Our dairy farming division is expected to increase asset utilisation and operational efficiency in 2018 as we build our herd at Cantwellscourt Farm. Our Spring calving experience in 2018 has been very good with all key KPIs delivered on. We believe our dairy business has significant scope to grow from its existing asset base but also via adjacent opportunities along the value chain in the years ahead.

We expect the group's cash conversion metrics to continue to improve through 2018, driven by an improved operating performance, lower tax rate and reduced capital expenditures.

Financial Review

Total equity at 31 December 2017 stood at £16m (2016: £15.3m). Net debt at 31 December 2017 was £5.4m compared to £5.2m at 31 December 2016.

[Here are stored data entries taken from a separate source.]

Computed values

Calculations on PtV3 (Fm-3m, no. 225) with DFT-PBE yield a ΔHf of -0.3 eV atom⁻¹.
Calculations on ZrLi2S3 (C2/m, no. 12) with DFT-PBE yield a calculated Eg (direct) of 1.48 eV.
Calculations on TlI (I4_1/a, no. 88) with r2SCAN+rVV10 yield a mass density of 7.27 g/cm³, a formation energy with respect to competing phases of 36 meV atom⁻¹ and an atomisation energy per atom of 2.59 eV atom⁻¹. When TlI (Cmcm) is measured, the cohesive energy is 2.1 eV per atom. When TlI (yellow, Cmcm) is measured, the density is 7.09 g/cm³.
With r2SCAN+rVV10, we obtain for CrLiTe2 (P-3m1, no. 164) a mean atomic volume of 23 Å³/atom.
Calculations on AlCo2Si2 (P-3m1, no. 164) with DFT (r2SCAN) yield a ΔHf of -0.5 eV atom⁻¹.
With DFT-PBE, we obtain for Pt2HoGe2 (P4/nmm, no. 129) a bulk elastic modulus of 120 GPa.
With DFT-PBE, we obtain for CsTe (Pnma, no. 62) a mass density of 4.05 g/cm³, a formation energy with respect to competing phases of 45 meV atom⁻¹, an atomisation energy per atom of 2.42 eV atom⁻¹ and a N(EF) of 0.13 per eV per atom.
With r2SCAN+D4, we obtain for (C4H8O4)Cl2 (P-1, no. 2) a mass density of 1.65 g/cm³ and a formation energy with respect to competing phases of 105 meV atom⁻¹.
Calculations on PtCoF6 (R-3, no. 148) with r2SCAN+U yield a mean atomic volume of 12 Å³/atom. Experiment gives it a volume of 12.46 Å³/atom (diffraction).
With r2SCAN+U fit to orders, we obtain for FeKO2 (Pna2_1, no. 33) (transition: Néel) a paramagnetic Curie temperature θp by total-energy mapping of magnetic orders of -1331 K, a magnon band width W_mag (fit to spin configurations) of 130 meV and a magnon velocity from energy mapping of 40.4 km s⁻¹.
With r2SCANh, we obtain for Cu3Li5S4 (P-42m, no. 111) a ΔHf of -1.0 eV atom⁻¹.
With DFT (r2SCAN), we obtain for CrNb2B6 (P6/mmm, no. 191) a bulk elastic modulus of 264 GPa.
With hybrid DFT (HSE06), we obtain for TiSeS2 (P2_1/m, no. 11) a ΔHf of -1.0 eV atom⁻¹.
With DFT (r2SCAN), we obtain for Bi3Cs13F4 (Im-3m, no. 229) a bulk elastic modulus of 12 GPa.
With DFT (r2SCAN), we obtain for Lu2Re2Si2C (C2/m) a net magnetization of 0.0 Bohr magnetons per atom.
Calculations on CdLiCsTe2 (I-4m2, no. 119) with r2SCAN+rVV10 yield a frequency of the most intense infrared-active mode of 278 cm⁻¹, a maximum IR mode intensity of 277 km/mol per formula unit, a volume-normalised total infrared band strength of 3.97 km/mol per Å³, a fraction of the total IR intensity in the strongest line of 42 % and an ω_max(Γ) without LO-TO splitting of 279 cm⁻¹.
With DFT (r2SCAN), we obtain for Ir2NiTh3 (Cmcm, no. 63) (no spin) a ΔHf of -0.9 eV atom⁻¹.
With r2SCAN+rVV10, we obtain for CuPbO2 (P4/nmm, no. 129) a calculated VBM–CBM gap of 0.0 eV.
Calculations on Sc3FeAl3Si2 (P-62m) with DFT-PBE yield a calculated VBM–CBM gap of 0.0 eV.
With DFT (r2SCAN), we obtain for half-Heusler GaPtTa a calculated VBM–CBM gap of 1.3 eV.
Calculations on IrLaSi (P6_3/mmc, no. 194) with DFT-PBE yield a mass density of 9.06 g/cm³, a formation energy with respect to competing phases of 61 meV atom⁻¹, an atomisation energy per atom of 6.30 eV atom⁻¹ and a N(EF) of 0.79 per eV per atom.
Calculations on K2RuTaO6 (Fm-3m) with r2SCAN+rVV10 yield a Js of 0.00 T, a spin polarization ratio at the Fermi energy (absolute value) of 0.0 % and an energy advantage of parallel spin alignment over the best alternative arrangement of -154.2 meV per magnetic atom.
Calculations on K3Er2Sb3 (Cmcm) with DFT (r2SCAN) yield a ΔHf of -0.8 eV atom⁻¹.
With DFT (r2SCAN), we obtain for ScBa2NaO4 (P4/mmm, no. 123) a mass density of 4.52 g/cm³, a formation energy with respect to competing phases of 151 meV atom⁻¹ and an atomisation energy per atom of 5.35 eV atom⁻¹.
With r2SCAN+rVV10, we obtain for CdPbO2 (P3_121, no. 152) a mean atomic volume of 17 Å³/atom.
With DD-r2SCANH with spin-orbit coupling, we obtain for tetragonal GaAgS2 a DD-r²SCANH direct–fundamental gap difference Eg,dir − Eg of 0.00 eV.
With DFT-PBE, we obtain for SnAl4Pt2Sr (P4mm, no. 99) a net magnetization of 0.0 Bohr magnetons per atom.
Calculations on MnIrPtZn (P4mm) with DFT (r2SCAN) yield a mean atomic volume of 14 Å³/atom.
Calculations on Mo2NaO4 (Pnma, no. 62) with r2SCAN+rVV10 yield a mass density of 6.42 g/cm³, a formation energy with respect to competing phases of 52 meV atom⁻¹, an atomisation energy per atom of 5.54 eV atom⁻¹ and a N(EF) of 0.07 per eV per atom.
With hybrid DFT (HSE06), we obtain for Tl2Cd3C4N8 (C2/m, no. 12) a calculated VBM–CBM gap of 2.4 eV.
Calculations on MoLiO2 (C2/m, no. 12) with r2SCAN+U yield an elastic shear modulus of 45 GPa and a Young's modulus of 118 GPa.
With hybrid DFT (HSE06), we obtain for YCs3F6 (P-1, no. 2) a calculated Eg (direct) of 8.28 eV.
First-principles data

| compound | space group | case | functional | remark | result | lab value |
|---|---|---|---|---|---|---|
| Cu2ZnPbS4 | I-42m | - | r2SCAN meta-GGA | without LO-TO splitting | highest optical phonon frequency at Γ 315 cm-1 | - |
| AuBiOTe | Cmme | under an applied pressure of 1.5 GPa | PBEsol+D3(BJ) | - | calculated VBM–CBM gap 0.00 eV | - |
| Hf8Co2MgAg | I4/mmm | - | PBEsol+DMFT | - | largest long-lived d-shell local moment in the paramagnetic state 0.480 Bohr magnetons; maximum instantaneous local moment of a d shell 1.489 Bohr magnetons; quasiparticle mass renormalization 1.399 | - |
| IrAgIn2 | Pmmm | - | SOGGA | - | D(E) averaged from about 0.2 eV below to about 0.2 eV above EF 0.340 states/eV per atom; Fermi-surface average of vF 7.684 10⁵ m/s | - |
| CuAu5Ga2 | I4/mmm | - | DFT (PBEsol) | doubtful: the cell and its end members may not have kept one structure | energy of mixing ΔE_mix (reference states: Cu3Ga and Au3Ga, both in space group Pm-3m) 4.912 meV/atom | - |
| ordered Mg0.8Zn0.2O | Immm | - | PET-OMat-S (machine-learned potential) | - | V/N 9.8 Å³/atom | - |
| ordered ScAl0.5In0.5 | Fm-3m | - | MS2 | - | formation energy per atom -0.45 eV atom⁻¹ | - |
| InAlP2 | P3m1 | at 2 GPa | GFN1-xTB (tight binding) | - | V/N 23.2 Å³/atom | - |
| ZrMoTe4 | Pmmn | - | BEEF-vdW | - | calculated VBM–CBM gap 0.00 eV | - |
| MoAl | Cmcm | - | PBEsol+DMFT | - | largest long-lived d-shell local moment in the paramagnetic state 0.183 Bohr magnetons; maximum instantaneous local moment of a d shell 1.780 Bohr magnetons; quasiparticle mass renormalization 1.167 | - |
| ordered Si0.5Sn0.5 | Cm | - | r2SCAN meta-GGA | - | D(E) averaged from about 0.2 eV below to about 0.2 eV above EF 0.033 states/eV per atom | - |
| orthorhombic cadmium diphosphide | - | -1% uniaxial strain parallel to [010] | DFT (PBEsol) | - | V/N 22.7 Å³/atom | unstrained CdP2 (Pna21): volume 23.07 Å³/atom (diffraction) |
| ordered Ba0.5Ca0.5Si2 | I-4m2 | - | DFT (PBEsol) | - | c-axis resistivity–mean free path product 37.88 10⁻¹⁶ Ω m² | - |
| TaVSi2SbP | P4mm | - | r2SCAN meta-GGA | - | D(E) averaged from about 0.4 eV below to about 0.4 eV above EF 0.264 states/eV per atom; highest phonon frequency at q = 0 for the cell used in the calculation 487.9 cm-1; energy of mixing ΔE_mix (reference states: TaVSi2Sb2 and TaVSi2P2, both in space group P4mm) 99.48 meV/atom | - |
| BSi2P | I-42d | under an applied pressure of 6 GPa | vdW-DF3-opt1 | - | V/N 14.6 Å³/atom | - |
| W3MoS5Se3 | P3m1 | +1.6% uniaxial strain parallel to [11-20] | r²SCAN+D3(BJ) | - | calculated min. direct gap 1.173 eV | - |
| CuGaAl | F-43m | - | DFT (PBEsol) | - | D(E) averaged from about 0.2 eV below to about 0.2 eV above EF 0.276 states/eV per atom; Fermi-surface average of vF 11.80 10⁵ m/s; Voigt–Reuss–Hill shear modulus 47.63 GPa; aggregate Young's modulus Y (VRH) 123.5 GPa; C11 147.4 GPa; C12 77.67 GPa | - |
| PtAg | Pmmn | - | DFT-LDA | - | calculated VBM–CBM gap 0.00 eV | - |
| BaPd2Pt2Ag | Imm2 | - | r2SCAN meta-GGA | - | lowest zone-center optical phonon frequency (negative if imaginary) 37.29 cm-1 | - |
| chalcopyrite copper aluminum disulfide | - | +3% uniaxial strain parallel to [001] | r2SCAN meta-GGA | - | V/N 18.5 Å³/atom | unstrained CuAlS2 (I-42d): volume 18.57 Å³/atom (diffraction) |
| Co4Ir2Ni3 | C2/m | - | HSE06 hybrid DFT | doubtful: the cell isn't fully relaxed | formation energy per atom -0.12 eV atom⁻¹ | - |
| cubic lanthanum aluminate | - | - | GW (G₀W₀@HSE06) | - | calculated VBM–CBM gap 5.23 eV | LaAlO3 (amorphous): band gap 5.6 eV |
| HfTiTaN3 | I4mm | - | WC | - | D(E) averaged from about 0.2 eV below to about 0.2 eV above EF 0.349 states/eV per atom | - |
| CuAl4GaO8 | R3m | - | r2SCAN meta-GGA | without LO-TO splitting | highest optical phonon frequency at Γ 801 cm-1 | - |
| AgMn2InTe4 | I-42m | - | r2SCAN meta-GGA | - | lowest zone-center optical phonon frequency (negative if imaginary) 37.92 cm-1 | - |
| CaCdZn2S4 | Amm2 | - | r2SCAN meta-GGA | - | lowest zone-center optical phonon frequency (negative if imaginary) 48.54 cm-1; average electronic part of the relative permittivity 5.015; zero-frequency electronic refractive index (directional average) 2.239 | - |
| D1a WNi4 | - | -2% uniaxial strain parallel to [100] | DFT (PBEsol) | - | V/N 11.2 Å³/atom | unstrained WNi4 (I4/m): volume 11.67 Å³/atom (diffraction) |
| arsenopyrite-type iridium pernitride | - | -2.4% (010) biaxial strain | r2SCAN meta-GGA | without LO-TO splitting | highest optical phonon frequency at Γ 955 cm-1 | - |
| Cs3KRb2Au3I3 | Cm | - | r²SCAN+D3(BJ) | - | V/N 47.2 Å³/atom | - |
| Ga4SiGe3O14 | R-3m | constrained to the In4SiGe3O14 lattice | r2SCAN meta-GGA | doubtful | average electronic part of the relative permittivity 4.866; zero-frequency electronic refractive index (directional average) 2.206 | - |
| Sn7GeAs8Se8 | P2 | under an applied pressure of 4 GPa | PET-OMat-S+D3(BJ) (machine-learned potential) | without LO-TO splitting | highest optical phonon frequency at Γ 286 cm-1 | - |
| strontium zirconate | Pnma | - | HSE06 hybrid DFT | - | calculated min. direct gap 5.361 eV | - |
Simulation summary

| compound | space group | case | method | remark | result | measured |
|---|---|---|---|---|---|---|
| cubic rubidium tetrahydridoborate | F-43m, cubic | - | rev-vdW-DF2 | - | formation energy from the elements -0.4 eV per atom | RbBH4 (Fm-3m): formation enthalpy = -59 kcal/mol |
| rutile GeO2 | P42/mnm | - | MS2 | - | modulus of elasticity in shear (isotropic) 145 GPa; isotropic Young's modulus 361 GPa; Poisson coefficient ν in the isotropic approximation 0.249; elastic modulus C<sub>11</sub> 308 GPa; elastic modulus C<sub>12</sub> 164 GPa; elastic modulus C<sub>13</sub> 180 GPa | shear modulus = 150.8 GPa (rutile structure, 298 K, isotropic average), Young's modulus = 378 GPa (tetragonal, isotropic average), Poisson's ratio = 0.256 (rutile, 293 K, Hill average of single-crystal elastic constants, ultrasonic pulse), C11 = 337.2 GPa (rutile structure, 298 K), C12 = 188.2 GPa (single crystal, ultrasonics), C13 = 187.4 GPa (rutile structure, 298 K) |
| BiPS<sub>4</sub> (bismuth tetrathiophosphate) | Ibca, orthorhombic | - | PBE0 | - | formation energy from the elements -0.3 eV per atom | - |
| Pb<sub>7</sub>O<sub>4</sub>(BO<sub>3</sub>)Br<sub>3</sub> | C2/c, monoclinic | on the r2SCAN structure | G₀W₀@r2SCAN, plus r2SCAN's shift by spin-orbit coupling | - | computed smallest valence-to-conduction band separation at the same k-point 3.19 eV | - |
| neighborite (sodium magnesium trifluoride) | - | - | vdW-DF-cx | - | V/N 12 Å^3/atom | volume = 11.29 Å³/atom (300 K, diffraction) |
| LiGaO2 | Pna21 | - | BLYP | - | unit-cell parameter a 5.500 Å; lattice constant b 6.472 Å; lattice constant c 5.134 Å | a = 5.406, b = 6.38, c = 5.013 Å (beta, orthorhombic, Pna2_1 setting, X-ray powder diffraction, on the paper's own axes) |
| Ni2NbAl | Fm-3m | - | HSEsol | - | V/N 13 Å^3/atom | - |
| alpha-hexaboron monoxide | - | - | optB88-vdW | - | bulk modulus 227 GPa | bulk modulus = 180 GPa |
| portlandite hydrated lime | - | - | HSE06+D3 | without LO-TO splitting | ω<sub>max</sub>(Γ) 3873 cm-1 | highest zone-centre phonon = 3640 cm⁻¹ (portlandite, powder, FTIR transmittance in KBr pellet) |
| Na<sub>3</sub>AlF<sub>6</sub> (trisodium hexafluoroaluminate) | P2<sub>1</sub>/c, monoclinic | - | HSE06+D3 | - | computed bandgap energy 9.5 eV | - |
| Pb<sub>4</sub>FeSb<sub>6</sub>S<sub>14</sub> | P2<sub>1</sub>/c, monoclinic | - | HSE | - | elastic modulus C<sub>33</sub> 37.9 GPa; elastic modulus C<sub>44</sub> 16.9 GPa; elastic modulus C<sub>66</sub> 9.4 GPa | - |
| Na<sub>2</sub>IrO<sub>3</sub> (sodium iridate) | C2/m, monoclinic | - | r2SCAN0 | - | computed bandgap energy 2.1 eV | band gap = 0.42 eV (Mott gap, approximate) |
| Na2O | Fm-3m | - | r2SCANh | - | V/N 14 Å^3/atom | volume = 14.25 Å³/atom (diffraction) |
| orthorhombic calcium metastannate | - | - | revPBE | - | formation energy from the elements -2.1 eV per atom | - |
| hexagonal Mn3Ge | P63/mmc | - | revPBE+D3 | - | Mn spin magnetic moment m<sub>s</sub> 1.80 μB | ordered moment = 2.4 μB (D0_19, for Mn, 77 K, composition Mn3.4Ge) |
| K<sub>3</sub>SmGa<sub>3</sub>B<sub>12</sub>S<sub>12</sub>I | P6<sub>3</sub>22, hexagonal | - | B3LYP | - | V/N 22 Å^3/atom | volume = 21.05 Å³/atom (293 K, diffraction) |
| Tl<sub>2</sub>Te<sub>3</sub> (dithallium tritelluride) | Cc, monoclinic | on the r2SCAN+rVV10 structure | r2SCAN0 | - | computed bandgap energy 1.4 eV | Tl2Te3 (C2/c): band gap = 0.68 eV |
| perovskite NaOsO<sub>3</sub> | - | - | B3LYP | - | formation energy from the elements -1.4 eV per atom | - |
| Na2SrGeS4 | R3c | - | vdW-DF-cx | - | V/N 23 Å^3/atom | volume = 23.15 Å³/atom (296 K, diffraction) |
| L12 Fe<sub>3</sub>Pt | Pm-3m, cubic | - | revPBE+D3 | - | magnetization M 2.1 μB per atom | saturation moment per atom = 2.2 μB (Cu3Au (L1_2) type, ordered, extrapolated to 0 K, magnetization) |
| zinc-blende InP | F-43m | - | revPBE+D3 | - | modulus of elasticity in shear (isotropic) 30.5 GPa; isotropic Young's modulus 79.3 GPa; Poisson coefficient ν in the isotropic approximation 0.301; elastic modulus C<sub>11</sub> 91.7 GPa; elastic modulus C<sub>12</sub> 53.5 GPa; elastic modulus C<sub>13</sub> 53.5 GPa | shear modulus = 33 GPa, Young's modulus = 95 GPa (polycrystal), Poisson's ratio = 0.37 (zincblende, single crystal, 300 K, stress and strain within (111) plane, derived from measured elastic constants, ultrasound velocity), C11 = 101.1 GPa, C12 = 56.1 GPa (zincblende, 300 K) |
| rock-salt EuS | Fm-3m | - | B3LYP | - | maximum Gamma-point phonon wavenumber with the LO-TO correction 253 cm-1; longitudinal-optical (LO) phonon frequency at the Brillouin zone center 253 cm-1 | zone-centre LO phonon = 266.5 cm⁻¹ (cubic, IR measurement) |
| EuBiW<sub>2</sub>O<sub>9</sub> | Pnma, orthorhombic | - | HSE06+D3 | - | magnetization M 0.5 μB per atom | - |
| bcc Fe | Im-3m | - | r2SCANh | - | Fe spin magnetic moment m<sub>s</sub> 3.02 μB | ordered moment = 2.18 μB (for Fe, spin moment, 3d plus 4s, neutron diffraction) |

The board recommends the payment of a final dividend of 1.65€cent per share. This will be paid on 19 October 2018 to those shareholders on the register on the 28 September 2018. It will bring the total dividend in respect of the financial year to 1.65 €cent per share, against 1.50€cent per share last year, an increase of 10%.


The United Kingdom is due to leave the EU on the 29 March 2019. It is difficult to pin point any direct impacts from the ongoing Brexit discussions other than to say they are hardly positive for business generally. However, our balance sheet is in good shape and leaves us well positioned to benefit from any disruption and consequent opportunity which may arise.

On behalf of the board, I would like to thank the management team and staff for their commitment and contribution in 2017.